Invoice No. / Date / Quantity / Rate
881 / 24.12.2008 / 197 / 578
1062 / 22.02.2009 / 72 / 650
1205 / 30.03.2009 / 181 / 522
97 / 30.04.2009 / 85 / 539
460 / 9.7.2009 / 18 / 601
466 / 8.9.2009 / 6 / 601
949 / 10.1.2010 / 135 / 563
958 / 1.10.2010 / 161 / 584
1042 / 31.01.2010 / 138 / 579
1055 / 4.2.2010 / 101 / 588
1136 / 27.2.2010 / 498 / 498
1207 / 22.03.2010 / 141 / 568
1215 / 26.03.2010 / 163 / 606
1896

Scrutiny of two invoices under which goods were cleared like under invoice No. 1207 and 1205, the total quantity cleared is 46Nos. and 38 only and not 141 and 163 as mentioned in the above table, this shows that register of return goods produced at the time of adjudication was incorrect.
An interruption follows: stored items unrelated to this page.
Formula  Space group  expt.  Functional  Formation energy per atom [eV/atom]
MoN2Y  P-1  -  r2SCAN meta-GGA  -1.16
Cs7I3O2  Cmmm  -  r2SCAN+rVV10  -1.50
zinc aluminate spinel  -  formation enthalpy -2067 kJ/mol (cubic)  r2SCAN0  -2.98
HgPSb  C2  -  r2SCAN+rVV10  0.08
La2InBi4  P-4m2  -  r2SCAN+rVV10  -0.75
O12PoY6  R-3  -  r2SCAN+rVV10  -3.35
K4ZnAs2  R-3m  -  HSE06+D3  -0.50
Cu2O7Sr4  P2_1/c  -  r2SCAN+rVV10  -2.26
AgCr4GaS8  F-43m  -  r2SCAN meta-GGA  -0.96
KSe3SiTl  C2/m  -  r2SCAN+rVV10  -0.84
HfSbSc  P4/nmm  -  r2SCAN+rVV10  -0.77
cubic zirconium nitride  -  formation enthalpy -87 kcal/mol, or -1.89 eV/atom (298 K)  r2SCAN meta-GGA  -1.94
Cd3Th  P6_3/mmc  -  r2SCAN meta-GGA  -0.19
ilmenite-type zinc metatitanate  -  formation enthalpy -309.1 kcal/mol (298 K)  r2SCANh  -2.69
CsCl-type HgLi  -  formation enthalpy -0.451 eV/atom (291 K, thermochemical data quoted from Bichowsky and Rossini)  r2SCAN meta-GGA  -0.38
CDy2O5  Cmcm  -  HSE06 hybrid DFT  -2.95
LiTa3O8  P21/c  -  HSE06 hybrid DFT  -2.89
Mg5N4Zn  Pmmn  -  HSE06 hybrid DFT  -0.57
CeCo9Ge4  I4/mcm  -  r2SCAN meta-GGA  -0.19
Ga4HgP4Se  R3m  -  r2SCAN+rVV10  -0.44
Ag2CuFeO4  P2/m  -  r2SCAN+U  -0.82
PtAg7  Fm-3m  -  r2SCAN meta-GGA  -0.03
Zr8C3N4  R-3m  -  r2SCAN meta-GGA  -1.49
magnesium sesquicarbide  Pnnm  formation enthalpy 79.5 kJ/mol (298 K)  r2SCAN meta-GGA  0.06
Co3Al4  R-3m  -  r2SCAN meta-GGA  -0.40
Hf3ZrN4  Pm-3m  -  r2SCAN meta-GGA  -1.89
Pb4SnS5  I4/mmm  -  HSE06 hybrid DFT  -0.52
HfRb4S4  I-42m  -  r2SCAN+rVV10  -1.47
Ca2GaPd2  C2/c  -  r2SCAN meta-GGA  -0.80
Pb7GeO16  Immm  -  r2SCAN meta-GGA  -1.03
AlCrO3  C2/c  -  r2SCAN+U  -2.79
Ni2SeY2  R-3m  -  r2SCAN meta-GGA  -1.06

(d) It is also observed that 1896 nos of Laminated sheets received was of Golden series while the goods cleared were of either ordinary series or premium series. This also proves that the goods cleared were some other goods and the goods on which credit has been taken were some other goods. It is thus established that there is no correlation between what the appellants is submitting and what is revealed from the records. This analysis also clearly shows that the submission made by the appellants was just to mislead the adjudicating authority, that they have followed procedure as laid down under Rule 16 of Central Excise Rules, 2002.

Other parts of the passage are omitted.